“So what happened last week?” the vendor asked, wondering why I’d disappeared for several days in the middle of a critical deadline. “Did you have the flu?”
“It was…” I trailed off, trying to decide how much I wanted to share with someone who was really more of a professional contact than a friend. “It was…lady stuff.”
Just like that, I slapped a vague label on the most excruciating loss of my life.
Mere days before this conversation took place, I was chipper and dreamy and carrying a baby. Then, in the course of one horrid day, it all unraveled. Now, I found myself sitting back in my office chair, stunned, grieving, and facing an urgent mountain of work.
I pawed my pile listlessly, wondering how the world could go on when mine had surely ended. All around me, keyboards chattered and telephones rang. Coworkers eyed me suspiciously, clearly not buying my excuse that I was ambiguously under the weather.
I’d just lost a baby. And it had dropped me into a hell of despair so deep that it hurt just to breathe.
So, why was I keeping it a secret?
Miscarriage is death. It brings with it all the agonizing grief that comes with losing a loved one. But miscarriage is also a taboo topic. It’s the very reason that we hide our pregnancies during those first dicey months, fretfully waiting for the danger to abate before making any announcements.
When bad news comes, couples that lose a pregnancy tend to mourn in secret, telling only close friends and family about their loss.
There are no funerals. No memorials. You don’t get sympathy cards and bereavement time. Instead, routines go on, and you take sick days.

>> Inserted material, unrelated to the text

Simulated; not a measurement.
{"formula": "Y3IrGe3", "space_group": "C2/m", "property": "band gap", "method": {"name": "HSE06, without phonons or spin–orbit coupling", "program": "dft", "known_error": "In our tests HSE06 closed several narrow gaps, of up to 0.3 eV, and an optical one of 0.75 eV. A zero can also be false where the real crystal has a lower symmetry."}, "structure": {"cell": {"a": 10.587, "b": 4.272, "c": 13.98, "beta": 109.78}, "sites": [["Y", "4i", 0.0303, 0, 0.38], ["Y", "4i", 0.1026, 0, 0.9226], ["Y", "4i", 0.2427, 0, 0.2326], ["Ir", "4i", 0.2509, 0, 0.6114], ["Ge", "4i", 0.358, 0, 0.4619], ["Ge", "4i", 0.3817, 0, 0.9258], ["Ge", "4i", 0.4668, 0, 0.7683]], "relaxed_in": "r²SCAN", "starting_structure": "a calculated one from the Alexandria database"}, "values": {"band_gap_eV": 0.0, "band_gap_with_spin_orbit_eV": null}, "ground_state": {"method": "r²SCAN", "program": "dft", "energy_above_hull_meV_per_atom": 12, "band_gap_eV": 0.0, "band_gap_with_spin_orbit_eV": 0.0, "magnetic_order": "none"}, "notes_on_the_results": {"notes": ["HSE06 with spin–orbit coupling wasn't run, since so plain a metal would have no gap with it either."]}, "run_times": {"this_property": ["HSE06 single point with band energies (14 atoms, 64 k-points, bands at 10 k-points): 61 s on 16 vCPUs (AMD EPYC)."]}}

In fact, the only tradition our society does have regarding miscarriage is that you’re not supposed to talk about it. We expect grieving couples to buck up and pretend that the little life lost never existed in the first place.
We reduce a miracle to a topic not fit for polite conversation.
An estimated one in seven pregnancies ends in miscarriage. Each year in the U.S. alone, over 700,000 babies don’t survive to be born. Millions of people must be mourning them. So, where are they?
As a society, we let ourselves believe the lie that miscarriage is a minor event in a woman’s life. “It happens all the time,” people tell you, as if knowledge of its frequency will put the loss in perspective. (Imagine giving that same line to someone who just lost a grandparent.)
“It really wasn’t a baby yet” is another line people glibly offer. Or, “You hardly even knew you were pregnant.”
I ultimately had two miscarriages, both at about 10 weeks. Both times, I knew I was pregnant for nearly two months.
That’s a lot of mornings to wake up enchanted that there’s a child growing inside you. It’s many long afternoons of fatigue, strange cravings, and nausea. It’s countless cups of decaf coffee and glasses of wine declined. It’s 60 prenatal vitamins.
I don’t blame society for being so callous about pregnancy loss. If nobody ever tells people how much it hurts, how are they to know that miscarriage is such a big deal? Why shouldn’t they think that it is no worse than blowing a job interview or having your team lose the big game?
As with so many verboten topics, perhaps the answer is simply for people to be more open. To stop pretending that if we ignore miscarriage, it won’t hurt.
Years later, I still think about that miserable afternoon at work and how much easier it would have been if I’d just exhaled the truth. If I could have let people say, “I’m so sorry.” If I hadn’t had to pretend that it was a normal day even as I was in the grips of soul-swallowing grief.
Because the only thing worse than losing something that meant the world to you is pretending that you lost nothing.